Wisconsin communities have strict regulations on pool fencing regarding how high the fence must be and what types of pools need a fence. The regulations include the type of latches and the distance from the fence to the pool. These regulations are in place to protect people from entering the pools and possibly drowning.
Inground pool fences must be at least 3 1/2 to 4 feet high and have a self-latching and self-closing gate. Some local ordinances may require the fence surrounding the pool be at least 5 feet high. The fence must be at least 4 feet from the actual pool and a distance from the property line of a connecting property according to the city, county or state ordinances.
Above Ground Pools
Above ground pools will need a fence around the pool if the slide or step ladder is not removable. Pools 3 1/2 feet or higher do not need a fence as long as the pool equipment meets the requirements of being removable. Any above ground pools that are less than 3 1/2 feet in height require a fence and required latching system. Different city or county ordinances may have different requirements for what the minimum height for an above ground pool can be without a fence. Any items that are left around the pool that would allow a person to climb into the pool must be removed or a fence must be erected if the item cannot be removed.

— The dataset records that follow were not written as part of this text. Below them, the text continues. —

Crystal	Symmetry	Case	Theory	Remark	Result	expt.
NaLaOSe(11-20) surface	R3m, rhombohedral	t_film = 12.0 Å	GGA-PBE	-	VBM depth below vacuum 4.13 eV	-
Cd4Se3S	Pm-3m, cubic	-	MACE-MPA-0 (machine-learned potential)	-	K0 61 GPa	-
W3GeSi5(010) surface	Fmm2, orthorhombic	t_film = 20.7 Å	r²SCAN+rVV10	-	computed energy band gap 0.00 eV	-
GaInO3	R-3	(0001) surface, 18.8 Å film	MACE-MPA-0 (machine-learned potential)	-	γ_surf 1.20 J/m^2	-
MgCd2TeS2	Cc, monoclinic	-	r²SCAN	-	cell volume per atom 27.4 Å³ per atom	-
intermetallic Fe3Ni2(110) surface	I4/mmm, tetragonal	t_film = 3.5 Å	r²SCAN	doubtful: it includes the strain energy of another functional's geometry	γ_surf 2.46 J/m^2	-
Mg2SnSiN4	Pc, monoclinic	neutral V_N defect (site 1 of 4), 32-atom host supercell	HSE06@PBE	-	computed maximum gap around the Fermi energy 1.279 eV; computed E_gap (HOMO-LUMO) 0.827 eV; M_tot per cell 1 Bohr magnetons; largest single-site spin moment (m_max) 0.129 Bohr magnetons	-
InGa2AlAs4	P-4m2	neutral As vacancy (next to 2 Ga and 2 In), 64-atom cell, from the pure elements	PET-OMat-S (machine-learned potential)	-	E_f 2.09 eV	-
intermetallic TaRuCo2	P4/mmm, tetragonal	Pd_Ru defect, 25% Pd-doped	r²SCAN	-	density of electronic states g(E) within roughly 0.4 eV on either side of the Fermi level 0.957 states/eV per atom	-
cadmium mercury telluride CdHgTe2	P3m1, trigonal	neutral Hg_Cd defect, 36-atom simulation cell, with respect to the elemental phases	LDA	doubtful: it includes the strain energy of another functional's geometry	E_f 0.29 eV	-
Ti2WVO8	Cm	-	GGA-PBE	-	density of electronic states g(E) within roughly 0.4 eV on either side of the Fermi level 0.364 states/eV per atom; near-EF spin polarization 48.99 %; largest single-site spin moment (m_max) 1.978 Bohr magnetons	-
intermetallic NiPt	P-6m2, hexagonal	-	GGA-PBEsol	-	density of electronic states g(E) within roughly 0.2 eV on either side of the Fermi level 1.694 states/eV per atom; near-EF spin polarization -74.31 %; largest single-site spin moment (m_max) 0.801 Bohr magnetons	Ni0.5Pt0.5 (alloy, Fm-3m): ordered moment 0.28 μB (for Ni, magnetic diffuse neutron scattering)
tungsten molybdenum selenide WMo3Se8	Pmm2, orthorhombic	Bi_Mo defect (site 2 of 3), 1 out of 6	r²SCAN	doubtful: it includes the strain energy of another functional's geometry	substitution energy E_sub 5.49 eV	-
intermetallic SrAl4(100) surface	I4/mmm, tetragonal	t_film = 8.8 Å	GGA-PBEsol	-	work function 3.78 eV	SrAl4 (body-centred tetragonal, I4/mmm): work function 3.05 eV (film, (001) face, UPS secondary electron cutoff)
B2 NiMn(110) surface	Pm-3m, cubic	t_film = 6.2 Å	GGA-PBE	-	density of electronic states g(E) within roughly 0.2 eV on either side of the Fermi level 0.677 states/eV per atom; near-EF spin polarization -28.83 %; largest single-site spin moment (m_max) 3.627 Bohr magnetons	-
brookite TiO2(010) surface	Pbca, orthorhombic	t_film = 13.9 Å	optB88-vdW	doubtful: it includes the strain energy of another functional's geometry	γ_surf 1.30 J/m^2	TiO2 (brookite, Pbca): mean surface energy 1 J/m² (calorimetry)
InAl2P2As	P3m1	Si substituting for As, 1 in 9	LDA	doubtful: it includes the strain energy of another functional's geometry	substitution energy E_sub 2.04 eV	-
GeBiSbTe4	R3m, rhombohedral	neutral Sb_Bi defect, 28-atom simulation cell, with respect to the elemental phases	MACE-MPA-0 (machine-learned potential)	doubtful: it includes the strain energy of another functional's geometry	E_f 0.25 eV	-
iron oxide Fe3O4	I4_1/amd, tetragonal	Ga_Fe defect (4-fold site), 1 out of 12	GGA-PBE	not the ground state; doubtful	density of electronic states g(E) within roughly 0.4 eV on either side of the Fermi level 0.819 states/eV per atom; near-EF spin polarization -39.38 %; M_tot per cell 50.37 Bohr magnetons	-
Ba2RuSnO6	Fm-3m	-	LDA	-	largest single-site spin moment (m_max) 1.026 Bohr magnetons	-
zirconium lead silicide Zr2PbSi	Pmn2_1, orthorhombic	-	GGA-PBE	without LO-TO splitting	highest optical phonon frequency at Γ 324 1/cm	-
Ba2HfZrO6	P4/mmm	neutral O vacancy (next to 2 Hf), 30-atom cell	GGA-PBEsol	-	mean outward displacement of first-shell atoms from the defect site 0.014 Å; maximum atomic displacement in the host lattice 0.068 Å	-
indium gallium aluminum arsenide InGa2Al2As5	Cm, monoclinic	-	GGA-PBE	-	formation energy -0.37 eV per atom	-
potassium tantalum niobium oxide K2TaNbO6	Pm, monoclinic	neutral V_K defect, 30-atom host supercell	GGA-PBEsol	doubtful: the cells may differ in a second way, such as a distortion that only some of them made, so their differences needn't come from the stated change	maximum atomic displacement in the host lattice 0.110 Å	-
palladium fluoride PdF4	I4_1md, tetragonal	(100) facet, t_film = 6.6 Å	HSE06@PBE	-	electron affinity (EA) 8.94 eV	-
Hf4C3N(11-20) surface	R-3m, rhombohedral	t_film = 6.6 Å	LDA	-	work function 3.59 eV	-
MgCuCr4Se8	F-43m	-	PET-OMat-S (machine-learned potential)	-	K0 68 GPa	-
YScGaAl3N6	C2, monoclinic	-	LDA	-	hole eff. mass (directional harmonic avg.) 0.531 m_e; mixing energy relative to ScGa2Al3N6 and Y2ScAl3N6 in the C2/m structure 14.00 meV per atom	-
W3MoS8	Pmm2	neutral Li interstitial, 24-atom cell, from the pure elements	GGA-PBEsol	doubtful: it includes the strain energy of another functional's geometry	E_f -0.27 eV	-
Al4C2Si(11-20) surface	R-3m, rhombohedral	t_film = 3.6 Å	GGA-PBE	-	VBM depth below vacuum 4.45 eV	-
tantalum tungsten silicide TaWSi4	Cmmm, orthorhombic	(010) facet, t_film = 15.9 Å	r²SCAN+SOC	doubtful: it includes the strain energy of another functional's geometry	γ_surf 2.31 J/m^2	-
GaAsP2Se6	R3, rhombohedral	2D sheet, 1L	PBE+rVV10L	-	computed minimum direct band gap 1.128 eV	-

Fences surrounding above ground or inground pools must be self-latching and self-closing. This means that when the gate is open, upon closing, the gate and latch will connect and latch without being physically latched by a person. Any other gates surrounding the pools that do not let people in and out of the pool area do not need to be self-latching. However, these access gates need to have a secure latching device for when the pool is not being used.
Gates must open outward away from the pool area. Latches are secured at least 54 inches up from the grade on the gate and 3 inches from the top of the gate, according to the International Swimming Pool and Spa Code, which is what pool and fencing installers follow. Many states follow this code as well when placing swimming pool ordinances into law.